### Exercise 1
List all the governorates named in the Kitchener Drain text below.
### Exercise 2
According to the Kitchener Drain text, what is the maximum amount of the sovereign loan to the Government of Egypt?
### Exercise 3
Indicate with yes or no whether each statement agrees with the Kitchener Drain text, quoting the deciding words: (a) the drain is 69 km long; (b) the proposed EBRD loan covers up to 10 sanitary landfills; (c) the EIB is proposed to finance the wastewater expansion and plant rehabilitation project.

### Passage

——————————

Translated version of this PSD: Arabic
Sovereign loan of up to EUR 79 million to the Government of Egypt to finance the Municipal Solid Waste Management ("MSWM") component of the integrated depollution programme for the Kitchener Drain, the main agricultural drain passing through three governorates in the Delta region.
The proposed EBRD loan will finance the (i) purchase of equipment for primary waste collection (containers and tractors); (ii) rehabilitation and construction of up to 10 transfer stations; (iii) rehabilitation and construction of up to 6 waste treatment facilities; (iv) rehabilitation and construction of up to 5 sanitary landfills; and (v) closure and rehabilitation and existing open dumpsites which will be used for the new solid waste management facilities (the "Project").
The MSWM investment component is one of three components forming the integrated depollution programme of the Kitchener Drain. The other two components consist of (i) a wastewater expansion and plant rehabilitation project proposed to be financed by the EIB; and (ii) a drain infrastructure rehabilitation project, proposed to be financed by the Bank.
The Kitchener Drain is one of the most severely polluted drains in Egypt causing significant environmental, economic and social harm. It extends 69 km and passes through the governorates of Kafr El Sheikh ("KES"), Gharbeya ("GHB") and Dakahleya ("DKH") and discharges into the Mediterranean Sea. Pollution of the Kitchener Drain emanates from three main sources: (i) domestic wastewater (poorly treated and/or untreated) from numerous villages within the three governorates; (ii) uncontrolled municipal solid waste disposed of along the banks and into the drains; (iii) industrial wastewater discharge and (iv) fertilisers and pesticides discharges from the agricultural drainage system.
The integrated programme will be the first programme in Egypt testing a new cross-sectoral approach that will support the depollution of the Mediterranean Sea and improve the health and environmental situation of the people living in the drain catchment area as well as strengthen the economy by improving the irrigation water quality in the three governorates.

——————————

### Data
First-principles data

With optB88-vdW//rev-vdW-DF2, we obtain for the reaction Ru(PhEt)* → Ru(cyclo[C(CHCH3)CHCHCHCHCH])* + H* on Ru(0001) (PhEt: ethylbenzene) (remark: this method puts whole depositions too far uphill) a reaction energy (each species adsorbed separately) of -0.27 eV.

——————————

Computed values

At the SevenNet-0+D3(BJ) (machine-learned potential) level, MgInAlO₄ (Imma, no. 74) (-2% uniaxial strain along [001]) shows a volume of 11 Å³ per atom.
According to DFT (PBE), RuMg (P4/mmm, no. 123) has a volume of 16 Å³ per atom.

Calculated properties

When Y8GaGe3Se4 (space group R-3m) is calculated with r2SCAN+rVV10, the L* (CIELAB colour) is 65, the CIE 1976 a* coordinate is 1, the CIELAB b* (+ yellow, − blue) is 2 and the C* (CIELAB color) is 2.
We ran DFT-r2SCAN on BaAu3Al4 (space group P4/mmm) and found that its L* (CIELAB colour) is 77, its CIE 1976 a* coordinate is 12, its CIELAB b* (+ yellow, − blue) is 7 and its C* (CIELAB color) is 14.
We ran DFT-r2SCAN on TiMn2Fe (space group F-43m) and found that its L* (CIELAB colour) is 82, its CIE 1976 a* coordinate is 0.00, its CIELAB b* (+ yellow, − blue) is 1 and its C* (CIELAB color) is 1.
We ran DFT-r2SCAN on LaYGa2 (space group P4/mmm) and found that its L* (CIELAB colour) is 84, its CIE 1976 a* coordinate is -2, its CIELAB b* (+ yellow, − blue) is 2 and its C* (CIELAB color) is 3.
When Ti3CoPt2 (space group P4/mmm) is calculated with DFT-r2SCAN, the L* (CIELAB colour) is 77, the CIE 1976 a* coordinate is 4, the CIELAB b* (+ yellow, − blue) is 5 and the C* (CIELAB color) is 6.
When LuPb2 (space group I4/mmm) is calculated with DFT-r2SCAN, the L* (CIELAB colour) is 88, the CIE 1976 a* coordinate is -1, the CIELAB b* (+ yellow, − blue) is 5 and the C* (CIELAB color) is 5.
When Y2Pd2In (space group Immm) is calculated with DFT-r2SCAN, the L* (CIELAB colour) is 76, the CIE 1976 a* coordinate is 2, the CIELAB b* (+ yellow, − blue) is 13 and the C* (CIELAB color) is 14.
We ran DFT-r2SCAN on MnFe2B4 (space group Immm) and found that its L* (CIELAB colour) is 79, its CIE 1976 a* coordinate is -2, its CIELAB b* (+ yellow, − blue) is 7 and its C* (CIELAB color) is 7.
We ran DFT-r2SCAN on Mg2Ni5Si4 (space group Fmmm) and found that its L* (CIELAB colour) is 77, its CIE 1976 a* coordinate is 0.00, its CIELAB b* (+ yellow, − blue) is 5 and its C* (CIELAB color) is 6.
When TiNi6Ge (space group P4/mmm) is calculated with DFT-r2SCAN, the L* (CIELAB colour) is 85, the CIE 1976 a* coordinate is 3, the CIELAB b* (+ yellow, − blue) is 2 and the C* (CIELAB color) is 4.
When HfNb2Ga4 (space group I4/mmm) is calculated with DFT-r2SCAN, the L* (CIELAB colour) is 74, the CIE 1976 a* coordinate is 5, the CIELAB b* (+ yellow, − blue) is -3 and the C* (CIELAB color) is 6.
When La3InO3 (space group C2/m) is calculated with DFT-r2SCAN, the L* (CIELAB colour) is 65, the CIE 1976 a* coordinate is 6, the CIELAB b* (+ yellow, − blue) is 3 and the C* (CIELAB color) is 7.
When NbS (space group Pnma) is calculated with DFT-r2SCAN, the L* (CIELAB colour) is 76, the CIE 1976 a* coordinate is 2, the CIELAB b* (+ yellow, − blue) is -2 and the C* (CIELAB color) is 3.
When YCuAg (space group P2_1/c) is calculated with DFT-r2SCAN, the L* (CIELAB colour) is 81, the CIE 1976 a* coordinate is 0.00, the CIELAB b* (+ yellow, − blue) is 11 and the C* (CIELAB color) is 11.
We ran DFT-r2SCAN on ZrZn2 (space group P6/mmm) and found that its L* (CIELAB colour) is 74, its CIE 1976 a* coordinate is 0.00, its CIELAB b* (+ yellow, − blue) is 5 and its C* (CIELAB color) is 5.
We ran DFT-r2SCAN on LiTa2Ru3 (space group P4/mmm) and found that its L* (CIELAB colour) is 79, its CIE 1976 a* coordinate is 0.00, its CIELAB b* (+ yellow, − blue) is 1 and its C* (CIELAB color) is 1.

——————————

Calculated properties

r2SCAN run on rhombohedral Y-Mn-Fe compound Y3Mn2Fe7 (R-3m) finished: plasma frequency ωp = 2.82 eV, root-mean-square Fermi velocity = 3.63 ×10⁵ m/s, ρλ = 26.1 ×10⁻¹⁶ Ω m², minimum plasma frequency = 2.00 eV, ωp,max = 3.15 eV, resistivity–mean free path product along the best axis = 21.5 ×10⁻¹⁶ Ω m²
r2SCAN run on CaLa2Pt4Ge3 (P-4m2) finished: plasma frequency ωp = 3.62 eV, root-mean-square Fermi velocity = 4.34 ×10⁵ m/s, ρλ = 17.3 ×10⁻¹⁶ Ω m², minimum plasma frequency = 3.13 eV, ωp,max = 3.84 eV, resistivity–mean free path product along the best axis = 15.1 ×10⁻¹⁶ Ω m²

——————————

### Written reply 1
Kafr El Sheikh, Gharbeya and Dakahleya.

### Written reply 2
EUR 79 million.

### Written reply 3
(a) Yes: "It extends 69 km".
(b) No: "up to 5 sanitary landfills".
(c) Yes: "a wastewater expansion and plant rehabilitation project proposed to be financed by the EIB".